Gardening and landscaping have totally taken front and center for me this spring. The gardens at our house were in desperate need of garden work. Last year we were so preoccupied with the renovations to the actual house, we didn’t even bother a bit with the landscaping. It’s been so much fun to be able to put my full attention into the landscape and garden design this year!
All that time and energy put into gardening means I’m outside with dirt on my hands and not so much time inside at the computer. Finally, I’m here and going to update you with the rest of the front of the landscaping. So far I showed you the circular garden planting bed on the east side, then I showed you the terraced garden, with a few gardening tip posts in between.
Today, I’m going to show you the front landscaping which is a formal cottage garden style.
I’m calling this a formal cottage garden, because it has both elements of a formal garden and a cottage garden. They seem like they are complete opposites, formal garden design is all about lines, shapes that bleed symmetry, while cottage garden design is all about a total relaxed chaotic style, or what appears to be chaos… yet, somehow in the juxtaposition of these two opposite garden designs, I’ve found my happy place. I blend them to create something that is so very pleasant for me to look at.
This is the before: (sort of)
For the true ‘before’ check out this page, showing how the house looked a couple years ago before we renovated it! After the porch was built and the house was painted, the front landscape was in dire need of a plan.
My garden design idea for the front was to divide it into two parts…
The one design part would be across the front of the porch, and the second design area would be across the side of the garage, (where the 3 windows with window boxes are). That garage side part is much deeper than the front of the porch area.
Even though I was planning for these two parts to be somewhat different, I also wanted to maintain the entire front, including the terraced garden and east side garden, to be visually connected. I didn’t want it to feel like all separate gardens, but instead my plan was for it to feel like different areas in the same garden.
A little further down I’ll explain how I unified the gardens to feel like one…
The front of the porch garden design:
These are all baby plants, and kind of hard to actually make out what is going on here in this picture…

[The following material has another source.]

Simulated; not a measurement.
{"series": "Wurtzites with 2 Zn on cation sites and 2 Si on cation sites, in a cell of 48 formula units, stress-free", "what_changes": "the host", "about": "These values are gathered from the members' own records, and the series may have further members that aren't given here. A pair of members is compared in the methods that have both. The methods disagree on it if two put it in opposite orders, each by more than any stated margin, and it's otherwise too close to tell if one is within that margin. Signs are counted likewise. A percentage is null where the mean size is within the margin. Agreement between methods doesn't show that they're right.", "quantities": [{"quantity": "the rock salt phase's energy over the wurtzite phase's, in meV per formula unit", "methods_and_checks": ["DFT, from structures that the learned potential PET-MAD proposed. Each semilocal functional has its own relaxations, and any other method is a single point on those of r²SCAN+rVV10. Rock salt's cations are always quasi-random. The nearest checks against measurements follow, for r²SCAN+rVV10. The dopant's share past which rock salt is lower than wurtzite, against where it first appears in films: 33% off on 4 values (mark 25%). This missed our marks. It's 49% against 35 to 40% in AlScN, 37% against 58% in ZnMgO, and 19% against 30% in AlCrN."], "members": [{"member": "AlN", "r²SCAN+rVV10": 361.6, "r²SCAN": 403.5, "PBEsol": 267.1, "LDA": 254.8, "HSE06": 352.0}, {"member": "GaN", "r²SCAN+rVV10": 881.9, "r²SCAN": 936.3, "PBEsol": 843.5, "LDA": 863.2, "HSE06": 940.1}], "agreement": {"margin": 2.0, "all methods": {"on_each_member's_sign": {"agree": 2, "disagree": 0}, "on_each_pair's_order": {"agree": 1, "disagree": 0}}, "r²SCAN against r²SCAN+rVV10": {"on_each_member's_sign": {"agree": 2, "disagree": 0}, "on_each_pair's_order": {"agree": 1, "disagree": 0}, "mean_difference": 48.1, "mean_absolute_difference_as_percent_of_the_mean_size": 7.7, "mean_absolute_difference_in_changes_between_members_as_percent_of_their_mean_size": 2.4}, "PBEsol against r²SCAN+rVV10": {"on_each_member's_sign": {"agree": 2, "disagree": 0}, "on_each_pair's_order": {"agree": 1, "disagree": 0}, "mean_difference": -66.4, "mean_absolute_difference_as_percent_of_the_mean_size": 10.7, "mean_absolute_difference_in_changes_between_members_as_percent_of_their_mean_size": 10.8}, "LDA against r²SCAN+rVV10": {"on_each_member's_sign": {"agree": 2, "disagree": 0}, "on_each_pair's_order": {"agree": 1, "disagree": 0}, "mean_difference": -62.7, "mean_absolute_difference_as_percent_of_the_mean_size": 10.1, "mean_absolute_difference_in_changes_between_members_as_percent_of_their_mean_size": 16.9}, "HSE06 against r²SCAN+rVV10": {"on_each_member's_sign": {"agree": 2, "disagree": 0}, "on_each_pair's_order": {"agree": 1, "disagree": 0}, "mean_difference": 24.3, "mean_absolute_difference_as_percent_of_the_mean_size": 5.5, "mean_absolute_difference_in_changes_between_members_as_percent_of_their_mean_size": 13.0}}}, {"quantity": "the wurtzite phase's gap, in eV", "methods_and_checks": ["DFT, from structures that the learned potential PET-MAD proposed. Each semilocal functional has its own relaxations, and any other method is a single point on those of r²SCAN+rVV10. The gap counts a defect's level. The nearest checks against measurements follow. The HSE06 gap, against AlScN, AlBN, AlYN and ZnMgO films: 12% off on 13 values (mark 10%); the changes are 39% off; 7 of 8 go the right way. This missed our marks."], "members": [{"member": "AlN", "r²SCAN+rVV10": 4.36, "r²SCAN": 4.37, "PBEsol": 3.67, "LDA": 3.95, "HSE06": 5.18}, {"member": "GaN", "r²SCAN+rVV10": 2.22, "r²SCAN": 2.22, "PBEsol": 1.75, "LDA": 1.98, "HSE06": 3.15}], "agreement": {"margin": 0.03, "all methods": {"on_each_member's_sign": {"agree": 2, "disagree": 0}, "on_each_pair's_order": {"agree": 1, "disagree": 0}}, "r²SCAN against r²SCAN+rVV10": {"on_each_member's_sign": {"agree": 2, "disagree": 0}, "on_each_pair's_order": {"agree": 1, "disagree": 0}, "mean_difference": 0.005, "mean_absolute_difference_as_percent_of_the_mean_size": 0.2, "mean_absolute_difference_in_changes_between_members_as_percent_of_their_mean_size": 0.5}, "PBEsol against r²SCAN+rVV10": {"on_each_member's_sign": {"agree": 2, "disagree": 0}, "on_each_pair's_order": {"agree": 1, "disagree": 0}, "mean_difference": -0.58, "mean_absolute_difference_as_percent_of_the_mean_size": 17.6, "mean_absolute_difference_in_changes_between_members_as_percent_of_their_mean_size": 10.3}, "LDA against r²SCAN+rVV10": {"on_each_member's_sign": {"agree": 2, "disagree": 0}, "on_each_pair's_order": {"agree": 1, "disagree": 0}, "mean_difference": -0.325, "mean_absolute_difference_as_percent_of_the_mean_size": 9.9, "mean_absolute_difference_in_changes_between_members_as_percent_of_their_mean_size": 7.9}, "HSE06 against r²SCAN+rVV10": {"on_each_member's_sign": {"agree": 2, "disagree": 0}, "on_each_pair's_order": {"agree": 1, "disagree": 0}, "mean_difference": 0.875, "mean_absolute_difference_as_percent_of_the_mean_size": 26.6, "mean_absolute_difference_in_changes_between_members_as_percent_of_their_mean_size": 5.1}}}, {"quantity": "the barrier to uniform reversal by the layered hexagonal structure, in meV per formula unit", "methods_and_checks": ["DFT, from structures that the learned potential PET-MAD proposed. Each semilocal functional has its own relaxations, and any other method is a single point on those of r²SCAN+rVV10. Barriers have no measured values. The nearest checks against measurements follow, for r²SCAN+rVV10. The steepest slope of a uniform reversal's energy against its polarisation, in stress-free cells, against alloy films' coercive fields: 4.0 times as large on 9 values (mark 50%). This missed our marks. In clamped AlScN it's 6 times. Films switch by nuclei and moving walls. That slope's relative changes, against those of coercive fields: the changes are 39% off; 12 of 14 go the right way. This met our marks."], "members": [{"member": "AlN", "r²SCAN+rVV10": 252.5, "r²SCAN": 261.7, "PBEsol": 218.2, "LDA": 218.0, "HSE06": 249.7}, {"member": "GaN", "r²SCAN+rVV10": 486.5, "r²SCAN": 492.1, "PBEsol": 460.6, "LDA": 478.7, "HSE06": 486.6}], "agreement": {"margin": 2.0, "all methods": {"on_each_member's_sign": {"agree": 2, "disagree": 0}, "on_each_pair's_order": {"agree": 1, "disagree": 0}}, "r²SCAN against r²SCAN+rVV10": {"on_each_member's_sign": {"agree": 2, "disagree": 0}, "on_each_pair's_order": {"agree": 1, "disagree": 0}, "mean_difference": 7.4, "mean_absolute_difference_as_percent_of_the_mean_size": 2.0, "mean_absolute_difference_in_changes_between_members_as_percent_of_their_mean_size": 1.5}, "PBEsol against r²SCAN+rVV10": {"on_each_member's_sign": {"agree": 2, "disagree": 0}, "on_each_pair's_order": {"agree": 1, "disagree": 0}, "mean_difference": -30.1, "mean_absolute_difference_as_percent_of_the_mean_size": 8.1, "mean_absolute_difference_in_changes_between_members_as_percent_of_their_mean_size": 3.6}, "LDA against r²SCAN+rVV10": {"on_each_member's_sign": {"agree": 2, "disagree": 0}, "on_each_pair's_order": {"agree": 1, "disagree": 0}, "mean_difference": -21.2, "mean_absolute_difference_as_percent_of_the_mean_size": 5.7, "mean_absolute_difference_in_changes_between_members_as_percent_of_their_mean_size": 11.4}, "HSE06 against r²SCAN+rVV10": {"on_each_member's_sign": {"agree": 2, "disagree": 0}, "on_each_pair's_order": {"agree": 1, "disagree": 0}, "mean_difference": -1.35, "mean_absolute_difference_as_percent_of_the_mean_size": 0.4, "mean_absolute_difference_in_changes_between_members_as_percent_of_their_mean_size": 1.2}}}, {"quantity": "the barrier on the lowest free path found, in meV per formula unit", "methods_and_checks": ["DFT, from structures that the learned potential PET-MAD proposed. Each semilocal functional has its own relaxations, and any other method is a single point on those of r²SCAN+rVV10. On a free path the rows of atoms needn't reverse in step, so its barrier depends on the cell's size. Barriers have no measured values. The nearest checks against measurements follow, for r²SCAN+rVV10. The steepest slope of a uniform reversal's energy against its polarisation, in stress-free cells, against alloy films' coercive fields: 4.0 times as large on 9 values (mark 50%). This missed our marks. In clamped AlScN it's 6 times. Films switch by nuclei and moving walls. That slope's relative changes, against those of coercive fields: the changes are 39% off; 12 of 14 go the right way. This met our marks."], "members": [{"member": "AlN", "r²SCAN+rVV10": 92.3, "r²SCAN": 88.6, "PBEsol": 90.2, "LDA": 93.6, "HSE06": 89.1}, {"member": "GaN", "r²SCAN+rVV10": 120.9, "r²SCAN": 114.7, "PBEsol": 113.4, "LDA": 121.2, "HSE06": 111.2}], "agreement": {"margin": 2.0, "all methods": {"on_each_member's_sign": {"agree": 2, "disagree": 0}, "on_each_pair's_order": {"agree": 1, "disagree": 0}}, "r²SCAN against r²SCAN+rVV10": {"on_each_member's_sign": {"agree": 2, "disagree": 0}, "on_each_pair's_order": {"agree": 1, "disagree": 0}, "mean_difference": -4.95, "mean_absolute_difference_as_percent_of_the_mean_size": 4.6, "mean_absolute_difference_in_changes_between_members_as_percent_of_their_mean_size": 8.7}, "PBEsol against r²SCAN+rVV10": {"on_each_member's_sign": {"agree": 2, "disagree": 0}, "on_each_pair's_order": {"agree": 1, "disagree": 0}, "mean_difference": -4.8, "mean_absolute_difference_as_percent_of_the_mean_size": 4.5, "mean_absolute_difference_in_changes_between_members_as_percent_of_their_mean_size": 18.9}, "LDA against r²SCAN+rVV10": {"on_each_member's_sign": {"agree": 2, "disagree": 0}, "on_each_pair's_order": {"agree": 1, "disagree": 0}, "mean_difference": 0.8, "mean_absolute_difference_as_percent_of_the_mean_size": 0.8, "mean_absolute_difference_in_changes_between_members_as_percent_of_their_mean_size": 3.5}, "HSE06 against r²SCAN+rVV10": {"on_each_member's_sign": {"agree": 2, "disagree": 0}, "on_each_pair's_order": {"agree": 1, "disagree": 0}, "mean_difference": -6.45, "mean_absolute_difference_as_percent_of_the_mean_size": 6.1, "mean_absolute_difference_in_changes_between_members_as_percent_of_their_mean_size": 22.7}}}, {"quantity": "the polarisation that reverses by the layered hexagonal structure, in μC/cm²", "methods_and_checks": ["DFT, from structures that the learned potential PET-MAD proposed. Each semilocal functional has its own relaxations, and any other method is a single point on those of r²SCAN+rVV10. The nearest checks against measurements follow, for r²SCAN+rVV10. The polarisation, against the remanent one of AlScN, AlBN, AlYN, AlGdN, GaScN and ZnMgO films: 7% off on 15 values (mark 10%); the changes are 37% off; 6 of 6 go the right way. This met our marks."], "members": [{"member": "AlN", "r²SCAN+rVV10": 135.9, "r²SCAN": 135.6, "PBEsol": 134.8, "LDA": 137.1}, {"member": "GaN", "r²SCAN+rVV10": 135.0, "r²SCAN": 134.3, "PBEsol": 134.6, "LDA": 137.4}], "agreement": {"margin": 0.3, "all methods": {"on_each_member's_sign": {"agree": 2, "disagree": 0}, "on_each_pair's_order": {"agree": 0, "disagree": 0, "too_close_to_tell": 1}}, "r²SCAN against r²SCAN+rVV10": {"on_each_member's_sign": {"agree": 2, "disagree": 0}, "on_each_pair's_order": {"agree": 1, "disagree": 0}, "mean_difference": -0.5, "mean_absolute_difference_as_percent_of_the_mean_size": 0.4, "mean_absolute_difference_in_changes_between_members_as_percent_of_their_mean_size": 44.4}, "PBEsol against r²SCAN+rVV10": {"on_each_member's_sign": {"agree": 2, "disagree": 0}, "on_each_pair's_order": {"agree": 0, "disagree": 0, "too_close_to_tell": 1}, "mean_difference": -0.75, "mean_absolute_difference_as_percent_of_the_mean_size": 0.6, "mean_absolute_difference_in_changes_between_members_as_percent_of_their_mean_size": 77.8}, "LDA against r²SCAN+rVV10": {"on_each_member's_sign": {"agree": 2, "disagree": 0}, "on_each_pair's_order": {"agree": 0, "disagree": 0, "too_close_to_tell": 1}, "mean_difference": 1.8, "mean_absolute_difference_as_percent_of_the_mean_size": 1.3, "mean_absolute_difference_in_changes_between_members_as_percent_of_their_mean_size": 133.3}}}]}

But in front of each post, I have hydrangea, 4 in all for this area. Check at the end of this post for all the links for varieties and shopping links. In the spaces between the hydrangeas I have 3 boxwood set back closer to the porch skirting. Then in front of the boxwood, I had a great idea of white hostas, planted in a half circle shape, (repeating the scallop shape of the house trim) with Irish moss filling in the very front.
Plants for shade…
This is a very shaded garden, so I was limited with plants that would do well here. The white hosta idea came from a ‘Groupon’ ad I saw in the early spring. It sounded like a really good bargain, so I bit. The picture showed them like this:
The white hosta plants came and they were very, very small…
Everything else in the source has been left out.